Xi Wang Ph.D. Defense

Xi Wang  defended his PhD titlesRobustness of visual SLAM techniques to light changing conditions” Thursday, march 10h at 14h00  

Also featured on Youtube: https://youtu.be/9yWXVkzn03s

Luce MORIN, Professor, INSA Rennes, France (President)
Cedric DEMONCEAUX, Professor, Université de Bourgogne, France (Reviewer)
Jose Maria Martinez MONTIEL, Professor, University of Zaragoza, Spain (Reviewer)
Andrew COMPORT, Chargé de Recherche CNRS, France (Examiner)
Timothée De GOUSSENCOURT, CTO, oARo, France (Examiner)
Marc CHRISTIE, Maître de Conférence, Université de Rennes 1, France, (Co-supervisor)
Eric MARCHAND, Professor, Université de Rennes 1, France, (Supervisor)

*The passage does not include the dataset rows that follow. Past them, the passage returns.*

O -2.63 -8.505 -5.344
O -7.936 -7.39 -5.253
O -10.003 -5.274 -5.287
O -5.755 -5.283 -5.304
O -2.652 -5.328 -5.345
O -7.948 -3.185 -5.339
O -2.617 -2.114 -5.269
O -10.584 -7.874 -4.717
O -5.284 -2.561 -4.719
Pb -4.058 -6.592 -4.057
Pb -9.285 -1.334 -4.074
Sb -3.949 -1.304 -4.086
Sn -1.304 -9.28 -3.963
Pb -6.695 -9.196 -4.003
Sb -9.265 -6.626 -3.981
Sn -6.603 -3.965 -3.969
Pb -1.294 -4.001 -4.026
O -7.997 -5.307 -3.189
O -2.712 -0.039 -3.197
O -8.505 -7.917 -2.692
O -5.299 -4.807 -2.655
O -10.589 -10.062 -2.622
O -2.033 -7.964 -2.56
O -10.561 -5.905 -2.627
O -7.356 -2.64 -2.593
O -3.285 -2.532 -2.565
O -5.172 -0.623 -2.518
O -7.899 -10.589 -2.13
O -2.558 -5.338 -2.141
Pb -4.044 -8.668 -1.426
Pb -6.648 -6.584 -1.365
Pb -0.666 -1.386 -1.449
Sn -9.263 -9.221 -1.329
Sb -1.282 -6.615 -1.318
Sn -3.974 -4.138 -1.31
Pb -9.204 -4.03 -1.349
Sb -6.723 -1.309 -1.305
Sn -3.646 -1.104 -1.061
O -5.195 -2.475 -0.613
O -0.032 -7.903 -0.486
O -2.694 -7.346 -0.081
O -0.6 -5.268 0
O -7.961 -2.113 -0.02
O -10.1 -0.03 -0.039
O -5.903 -0.008 -0.002

Sn in place of one O atom (O51Pb16Sb8Sn9, charge +6), loosely relaxed in r2SCAN:
84
Lattice="0 -10.6005 0 -10.6025 0 0 0 0 -10.618" pbc="T T T"
O -2.637 -7.342 -10.572
O -4.787 -5.315 -10.555
O -2.767 -3.171 -10.577
O -5.911 -0.019 -10.61
O -8.009 -8.515 -10.54
O -5.371 -8.062 -10.1
O -10.433 -2.897 -9.895
Sb -1.378 -3.909 -9.542
Pb -1.243 -9.318 -9.423
Pb -9.187 -6.722 -9.378
Pb -6.573 -3.967 -9.376
Pb -4.058 -1.253 -9.361
Sb -6.666 -9.284 -9.295
Sn -4.103 -6.745 -9.298
Sn -9.267 -1.302 -9.285
O -7.89 -10.587 -8.474
O -1.685 -5.241 -8.145
O -5.327 -9.963 -7.967
O -7.387 -7.925 -8.047
O -10.594 -0.448 -8.013
O -3.27 -7.894 -7.867
O -5.247 -5.839 -7.916
O -1.931 -2.728 -7.943
O -8.454 -2.639 -7.93
O -2.75 -10.512 -7.479
O -7.951 -5.253 -7.446
Pb -1.2 -7.316 -6.786
Pb -9.193 -9.312 -6.675
Pb -6.575 -1.218 -6.658
Sn -1.32 -1.054 -6.658
Sb -4.019 -9.259 -6.633
Sn -6.63 -6.667 -6.638
Pb -4.535 -3.96 -6.595
Sb -8.975 -3.877 -6.567
Sn -1.45 -4.074 -6.436
O -10.581 -2.703 -6.126
O -10.303 -5.196 -5.885
O -5.333 -8.046 -5.827
O -2.649 -8.529 -5.361
O -7.895 -10.559 -5.289
O -0.416 -10.51 -5.297
O -8.036 -7.352 -5.291
O -5.844 -5.279 -5.322
O -2.697 -5.052 -5.287
O -7.882 -3.093 -5.25
O -2.531 -2.141 -5.349
O -4.657 -0.052 -5.324
O -0.054 -7.833 -4.712
O -5.245 -2.662 -4.722
Pb -4.001 -6.612 -4.03
Sb -3.932 -1.395 -4.007
Pb -6.595 -9.266 -3.916
Sn -1.328 -9.28 -3.944
Sb -9.288 -6.731 -3.905
Sn -6.619 -3.996 -3.899
Pb -9.269 -1.221 -3.905
O -8.204 -5.222 -3.362
Pb -1.367 -3.956 -3.381
O -2.669 -0.096 -3.219
O -8.509 -7.975 -2.663
O -0.074 -5.961 -2.692
O -3.246 -2.732 -2.716
O -5.277 -0.669 -2.677
O -0.019 -10.091 -2.63
O -2.147 -7.993 -2.573
O -5.357 -4.904 -2.627
O -7.379 -2.676 -2.572
O -2.614 -5.315 -2.078
O -7.893 -0.029 -2.128
Pb -4.007 -9.292 -1.434
Pb -1.249 -1.177 -1.423
Sn -9.285 -9.308 -1.319
Pb -6.548 -6.687 -1.322
Sb -1.365 -6.695 -1.32
Sn -4.089 -4.01 -1.333
Pb -9.173 -3.898 -1.33
Sb -6.63 -1.339 -1.34
O -0.009 -7.893 -0.57
O -5.329 -2.592 -0.563
O -2.666 -10.574 -0.102
O -7.901 -5.328 -0.068
O -0.636 -5.265 -0.116
O -7.951 -2.083 -0.041
O -10.155 -0.046 -0.025

Sn in place of one O atom (O51Pb16Sb8Sn9, charge -2), relaxed in r2SCAN:
84
Lattice="0 -10.6005 0 -10.6025 0 0 0 0 -10.618" pbc="T T T"
O -7.974 -8.498 -10.574
O -2.695 -3.317 -10.535
O -5.341 -8.016 -10.058
O -0.023 -2.736 -10.039
Sb -6.649 -9.278 -9.3
Pb -9.244 -6.679 -9.284
Sn -4.001 -6.63 -9.303
Pb -6.585 -4.031 -9.294
Sb -1.345 -3.992 -9.288
Sn -9.29 -1.332 -9.295
Pb -1.039 -9.103 -9.084
Pb -4.179 -1.649 -9.016
O -7.909 -10.587 -8.5
O -2.589 -5.322 -8.498
O -5.325 -9.996 -7.965
O -7.378 -7.953 -8.019
O -5.307 -5.823 -7.968
O -0.005 -4.7 -7.968
O -2.074 -2.689 -7.987
O -0.003 -0.526 -7.966
O -3.238 -7.972 -7.94
O -8.546 -2.659 -7.922
O -8.022 -5.296 -7.409
O -2.741 -0.024 -7.335
Pb -9.335 -9.305 -6.651
Pb -1.351 -6.679 -6.651
Sb -3.98 -9.281 -6.648
Sn -6.625 -6.629 -6.645
Sb -9.281 -3.977 -6.648
Pb -4.039 -4.024 -6.643
Pb -6.662 -1.376 -6.649
Sn -1.324 -1.329 -6.64
O -5.293 -8.019 -5.895
O -10.593 -2.723 -5.892
O -2.655 -8.499 -5.376
O -7.957 -3.232 -5.365
O -7.945 -10.596 -5.32
O -7.956 -7.39 -5.27
O -10 -5.31 -5.319
O -5.802 -5.312 -5.314
O -2.659 -5.307 -5.315
O -2.658 -2.118 -5.265
O -4.745 -0.009 -5.32
O -0.471 -0.007 -5.323
O -10.597 -7.889 -4.743
O -5.3 -2.594 -4.742
Pb -6.663 -9.252 -3.981
Sn -1.322 -9.29 -3.999
Sb -9.277 -6.642 -3.99
Pb -4.047 -6.586 -4.012
Sn -6.622 -3.988 -3.987
Pb -1.365 -3.935 -3.97
Pb -9.323 -1.317 -4.002
Sb -3.98 -1.338 -3.988
O -2.746 -10.589 -3.31
O -8.016 -5.326 -3.23
O -10.598 -10.096 -2.68
O -8.544 -7.958 -2.711
O 0 -5.92 -2.665
O -5.306 -4.797 -2.666
O -3.239 -2.657 -2.709
O -5.322 -0.626 -2.669
O -2.071 -7.936 -2.646
O -7.382 -2.662 -2.62
O -2.583 -5.297 -2.139
O -7.899 -0.026 -2.138
Pb -4.164 -8.949 -1.626
Pb -0.988 -1.505 -1.535
Pb -6.582 -6.596 -1.352
Sn -9.291 -9.288 -1.341
Sb -1.341 -6.628 -1.348
Sn -3.996 -3.988 -1.332
Pb -9.249 -3.945 -1.347
Sb -6.648 -1.342 -1.336
O -0.029 -7.89 -0.59
O -5.343 -2.608 -0.578
O -2.706 -7.302 -0.109
O -7.969 -2.128 -0.059
O -7.945 -5.321 -0.022
O -4.865 -5.31 -0.009
O -0.598 -5.312 -0.007
O -10.036 -0.028 -0.026
O -6.009 -0.013 -0.004
Sn -2.718 -0.016 -0.023

Sn in place of one O atom (O51Pb16Sb8Sn9, charge +3, atomic moments summing to 0.6 μB), loosely relaxed in r2SCAN:
84
Lattice="0 -10.6005 0 -10.6025 0 0 0 0 -10.618" pbc="T T T"
O -7.956 -8.503 -10.558
O -4.864 -5.282 -10.577
O -0.582 -5.295 -10.602
O -7.982 -5.306 -10.539
O -2.66 -3.231 -10.543
O -5.283 -8.004 -10.027
O -10.598 -2.691 -10.007
Pb -1.366 -9.513 -9.407
Sb -6.613 -9.259 -9.291
Sn -3.983 -6.595 -9.251
Sb -1.314 -3.968 -9.274
Pb -9.263 -6.714 -9.235
Pb -6.598 -4.054 -9.197
Sn -9.253 -1.317 -9.231
Pb -3.959 -1.518 -8.767
O -7.862 -10.585 -8.501
O -2.576 -5.278 -8.487
O -5.25 -9.984 -7.997
O -7.345 -7.947 -8.008
O -2.018 -2.62 -7.993
O -0.032 -0.418 -8.003
O -3.157 -7.972 -7.95
O -5.287 -5.796 -7.929
O -10.589 -4.672 -7.947
O -8.524 -2.624 -7.867
O -7.986 -5.267 -7.409
O -2.726 -0.034 -7.394
Sb -3.961 -9.232 -6.65
Pb -1.325 -6.702 -6.687
Pb -6.707 -1.359 -6.651
Pb -9.346 -9.233 -6.63
Sn -6.614 -6.625 -6.631
Pb -4.054 -4.074 -6.621
Sb -9.258 -3.97 -6.624
Sn -1.248 -1.311 -6.609
O -5.267 -7.993 -5.881
O -10.56 -2.707 -5.86
O -4.722 -10.594 -5.366
O -2.628 -8.528 -5.365
O -2.609 -5.311 -5.365
O -7.98 -10.58 -5.341
O -0.446 -10.593 -5.285
O -7.943 -7.396 -5.257
O -9.999 -5.282 -5.279
O -5.761 -5.295 -5.302
O -7.94 -3.199 -5.333
O -2.612 -2.117 -5.266
O -10.583 -7.886 -4.712
O -5.274 -2.594 -4.738
Pb -4.043 -6.563 -4.051
Sb -3.965 -1.317 -4.109
Sn -1.314 -9.281 -3.956
Pb -6.677 -9.196 -3.991
Sb -9.264 -6.637 -3.975
Sn -6.603 -3.976 -3.968
Pb -1.268 -4 -4.024
Pb -9.304 -1.309 -4.039
O -7.995 -5.318 -3.193
O -2.771 -0.006 -3.235
O -8.512 -7.935 -2.691
O -0.023 -10.09 -2.604
O -2.042 -7.939 -2.584
O -10.563 -5.906 -2.629
O -5.273 -4.773 -2.65
O -7.357 -2.675 -2.57
O -5.252 -0.621 -2.606
O -3.281 -2.457 -2.539
O -2.548 -5.294 -2.12
O -7.932 -0.012 -2.139
Pb -4.098 -8.605 -1.456
Sn -9.28 -9.239 -1.329
Sb -1.295 -6.612 -1.322
Pb -6.652 -6.541 -1.343
Sn -3.961 -4.061 -1.296
Pb -9.207 -4.014 -1.339
Pb -0.743 -1.446 -1.349
Sb -6.732 -1.315 -1.316
Sn -3.683 -0.863 -1.143
O -5.152 -2.389 -0.617
O -0.045 -7.911 -0.505
O -5.938 -10.573 -0.05
O -2.706 -7.333 -0.091
O -7.948 -2.119 -0.01
O -10.084 -0.046 -0.021

Sn in place of one O atom (O51Pb16Sb8Sn9, charge +5, atomic moments summing to 0.8 μB), loosely relaxed in r2SCAN:
84
Lattice="0 -10.6005 0 -10.6025 0 0 0 0 -10.618" pbc="T T T"
O -5.916 -10.594 -10.592
O -7.99 -8.478 -10.55
O -4.784 -5.276 -10.567
O -10.151 -0.011 -10.615
O -5.329 -8.006 -10.032
O -10.531 -2.851 -9.931
Sb -1.456 -3.938 -9.602
Pb -1.225 -9.352 -9.432
Pb -9.173 -6.72 -9.373
Pb -6.534 -3.996 -9.352
Pb -4.086 -1.22 -9.379
Sb -6.648 -9.243 -9.289
Sn -3.987 -6.644 -9.276
Sn -9.282 -1.322 -9.273
O -7.913 -10.556 -8.483
O -2.33 -5.361 -8.537
O -5.342 -9.985 -7.959
O -7.398 -7.918 -8.022
O -0.035 -0.543 -7.982
O -3.245 -7.965 -7.901
O -5.234 -5.804 -7.918
O -1.922 -2.939 -7.88
O -8.506 -2.627 -7.862
O -2.755 -0.008 -7.453
O -7.974 -5.26 -7.445
Pb -1.198 -7.482 -6.815
Pb -9.198 -9.355 -6.672
Sn -1.301 -4.558 -6.66
Sb -4.011 -9.297 -6.65
Sn -6.587 -6.642 -6.64
Pb -4.456 -3.822 -6.564
Pb -6.601 -1.212 -6.639
Sn -1.343 -1.227 -6.621
Sb -8.957 -3.905 -6.493
O -0.079 -2.948 -6.056
O -5.274 -8.019 -5.856
O -2.586 -8.58 -5.421
O -9.98 -5.303 -5.445
O -7.906 -10.537 -5.267
O -7.955 -7.384 -5.278
O -5.812 -5.237 -5.328
O -2.692 -4.914 -5.293
O -2.621 -2.059 -5.257
O -4.708 -0.001 -5.301
O -0.418 -0.012 -5.294
O -7.865 -3.064 -5.218
O -0.02 -7.886 -4.749
O -5.272 -2.605 -4.686
Sn -1.297 -9.309 -3.958
Sb -9.286 -6.654 -3.986
Pb -3.973 -6.536 -4.05
Sb -3.971 -1.318 -3.966
Pb -6.625 -9.161 -3.927
Sn -6.6 -3.984 -3.884
Pb -9.258 -1.204 -3.86
Pb -1.407 -3.804 -3.519
O -8.072 -5.284 -3.255
O -2.695 -0.024 -3.182
O -8.552 -7.951 -2.706
O -0.055 -5.926 -2.725
O -3.273 -2.668 -2.697
O -0.003 -10.099 -2.627
O -2.113 -7.963 -2.641
O -5.307 -4.898 -2.648
O -7.369 -2.661 -2.555
O -5.299 -0.612 -2.641
O -2.591 -5.27 -2.105
O -7.906 -0.008 -2.111
Pb -3.981 -9.168 -1.405
Sb -1.345 -6.668 -1.379
Pb -9.179 -3.929 -1.358
Pb -1.269 -1.176 -1.402
Sn -9.285 -9.271 -1.327
Pb -6.546 -6.671 -1.336
Sn -4.08 -3.983 -1.346
Sb -6.643 -1.314 -1.322
O -0.017 -7.883 -0.571
O -5.346 -2.577 -0.558
O -2.672 -10.534 -0.089
O -2.658 -7.375 -0.06
O -0.601 -5.274 -0.12
O -7.893 -5.334 -0.048
O -2.755 -3.079 -0.031
O -7.966 -2.069 -0.027

Sn in place of one O atom (O51Pb16Sb8Sn9, charge -1, atomic moments summing to 0.7 μB), loosely relaxed in r2SCAN:
84
Lattice="0 -10.6005 0 -10.6025 0 0 0 0 -10.618" pbc="T T T"
O -7.982 -8.49 -10.567
O -2.701 -3.281 -10.517
O -5.339 -8.021 -10.062
O -0.025 -2.724 -10.031
Sb -6.651 -9.278 -9.299
Pb -9.252 -6.682 -9.272
Sn -3.997 -6.637 -9.304
Pb -6.589 -4.046 -9.282
Sb -1.344 -3.991 -9.287
Sn -9.267 -1.345 -9.282
Pb -1.034 -9.245 -9.212
Pb -4.193 -1.701 -8.905
O -7.92 -10.578 -8.49
O -2.584 -5.328 -8.505
O -5.326 -10.005 -7.968
O -7.376 -7.952 -8.019
O -3.23 -7.985 -7.954
O -5.303 -5.82 -7.967
O 0 -4.696 -7.974
O -2.074 -2.694 -7.976
O -0.011 -0.53 -7.981
O -8.527 -2.666 -7.915
O -8.022 -5.301 -7.414
O -2.745 -0.041 -7.377
Pb -9.343 -9.293 -6.651
Sb -3.977 -9.285 -6.658
Pb -1.344 -6.703 -6.676
Sn -6.62 -6.632 -6.646
Sb -9.28 -3.981 -6.646
Pb -4.019 -4.048 -6.616
Pb -6.673 -1.37 -6.624
Sn -1.323 -1.331 -6.634
O -5.287 -8.021 -5.896
O -10.586 -2.719 -5.894
O -2.644 -8.51 -5.391
O -7.959 -3.226 -5.359
O -7.987 -10.568 -5.324
O -7.957 -7.397 -5.275
O -10.003 -5.311 -5.321
O -5.799 -5.312 -5.313
O -2.578 -5.319 -5.323
O -2.65 -2.108 -5.251
O -4.731 -0.011 -5.324
O -0.464 -0.005 -5.326
O -10.591 -7.893 -4.741
O -5.295 -2.588 -4.74
Sn -1.322 -9.29 -4.002
Pb -6.667 -9.234 -3.991
Sb -9.277 -6.638 -3.993
Pb -4.033 -6.562 -4.031
Sn -6.617 -3.984 -3.985
Pb -1.354 -3.92 -3.955
Pb -9.319 -1.321 -4.014
Sb -3.977 -1.33 -3.977
O -2.749 -10.571 -3.281
O -8.015 -5.322 -3.226
O -10.599 -10.087 -2.668
O -8.527 -7.951 -2.718
O -2.067 -7.928 -2.652
O -10.596 -5.923 -2.66
O -5.299 -4.796 -2.664
O -3.232 -2.639 -2.691
O -5.319 -0.613 -2.66
O -7.38 -2.662 -2.617
O -2.581 -5.292 -2.128
O -7.908 -0.031 -2.142
Pb -4.167 -8.838 -1.674
Pb -0.906 -1.438 -1.473
Sn -9.269 -9.273 -1.352
Pb -6.592 -6.573 -1.35
Pb -9.244 -3.946 -1.352
Sb -1.337 -6.624 -1.348
Sn -3.993 -3.976 -1.325
Sb -6.648 -1.339 -1.335
O -0.034 -7.904 -0.59
O -5.338 -2.595 -0.565
O -2.71 -7.341 -0.123
O -7.98 -2.129 -0.067
Sn -2.941 -0.104 -0.114
O -7.986 -5.327 0
O -4.856 -5.31 -0.008
O -0.601 -5.312 -0.005
O -10.04 -0.019 -0.016
O -6.032 -0.013 -0.001

Sn in place of one Pb atom (O52Pb15Sb8Sn9, charge +2), loosely relaxed in r2SCAN:
84
Lattice="0 -10.6005 0 -10.6025 0 0 0 0 -10.618" pbc="T T T"
O -7.945 -8.51 -10.607
O -4.783 -5.352 -10.596
O -0.597 -5.342 -10.595
O -2.627 -3.198 -10.606
O -5.898 -0.009 -10.614
O -2.486 -7.607 -10.505
O -5.283 -8.038 -10.05
O -0.028 -2.674 -10.052
Sn -1.143 -9.405 -9.779
Sb -6.642 -9.257 -9.301
Sn -3.944 -6.691 -9.258
Pb -6.459 -4.016 -9.332
Sb -1.325 -3.962 -9.295
Sn -9.343 -1.25 -9.325
Pb -9.167 -6.574 -9.21
Pb -3.92 -1.348 -9.212
O -7.977 -10.524 -8.537
O -2.583 -5.289 -8.523
O -0.335 -0.075 -8.271
O -2.032 -2.591 -8.052
O -3.089 -8.097 -7.987
O -7.371 -7.894 -8.045
O -10.582 -4.674 -7.984
O -5.358 -9.973 -7.945
O -5.245 -5.84 -7.947
O -8.692 -2.453 -7.826
O -8.007 -5.219 -7.427
O -2.888 -0.116 -7.371
Pb -1.362 -6.692 -6.656
Pb -4.079 -4.009 -6.65
Pb -6.716 -1.363 -6.681
Sn -1.358 -1.245 -6.666
Sb -3.984 -9.28 -6.634
Pb -9.309 -9.161 -6.608
Sn -6.61 -6.592 -6.645
Sb -9.299 -3.92 -6.637
O -5.267 -7.984 -5.908
O -0.06 -2.684 -5.911
O -0.439 -10.568 -5.385
O -2.635 -8.523 -5.366
O -7.962 -3.185 -5.365
O -7.959 -10.551 -5.328
O -7.968 -7.375 -5.293
O -10.02 -5.267 -5.296
O -5.761 -5.283 -5.316
O -2.688 -5.298 -5.341
O -4.726 -10.554 -5.242
O -2.628 -2.085 -5.24
O -10.6 -7.858 -4.74
O -5.3 -2.573 -4.744
Pb -1.364 -3.898 -4.078
Sn -1.305 -9.286 -3.989
Pb -6.599 -9.243 -4.002
Sb -9.274 -6.616 -3.976
Pb -4.053 -6.579 -3.97
Sn -6.617 -3.97 -3.984
Pb -9.323 -1.269 -4.001
Sb -3.978 -1.341 -3.981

The SLAM (Simultaneous Localization And Mapping) technique concentrates on localizing and recovering the environment in a simultaneous way and is one of the core functionalities of many industrial products such as augmented reality, autonomous driving, and even modern filmmaking workflow.

Multiple difficulties in different levels can influence the final performance of robot agents’ SLAM task, as the pipeline is long and complicated. Many solutions are proposed for reinforcing the SLAM system from different angles respectively, with the means from classic statistical probability models to the modern data-driven deep neural networks. However, the quest of improving the robot’s robustness under dynamic and complicated environments persists and becomes more and more significant and active for nowadays robotics research. The need for improving the robustness of robot agents is imminent and regarded as one of most imperative factors for deploying robots ubiquitously in our daily life.

Under this context, this thesis tries to address the problem of SLAM robustness, in a very systematic view: we try to break down the SLAM system into different and inter-influential modules for answering possible questions within each module and wishing to help improve the overall robustness of SLAM systems under complicated conditions.

With the above objectives, the contributions of the thesis are stated from multiple angles: 1) From the image feature angle, we proposed a multiple layered image structure for improving the performance of traditional local image features under extreme conditions. Furthermore, an optimisation method on linear searching and mutual information assisted convex optimisation are designated for tuning the optimal parameters with the proposed structure; 2) From the geometric primitive angle, we proposed a relative pose estimation and SLAM framework under the multiple planar assumption, by keypoint feature-based and template tracker based methods, respectively. We tried to achieve better performance on mapping and tracking simultaneously with the help of a more general planar assumption. 3) From the angle of relocalization of the SLAM system, we proposed a binary graph structure for embedding spatial information and heterogeneous data formats such as depth image, semantic information etc. The proposed method enables robotics SLAM systems to relocalise themselves with a higher success rate even under different lighting, weather and seasonal conditions.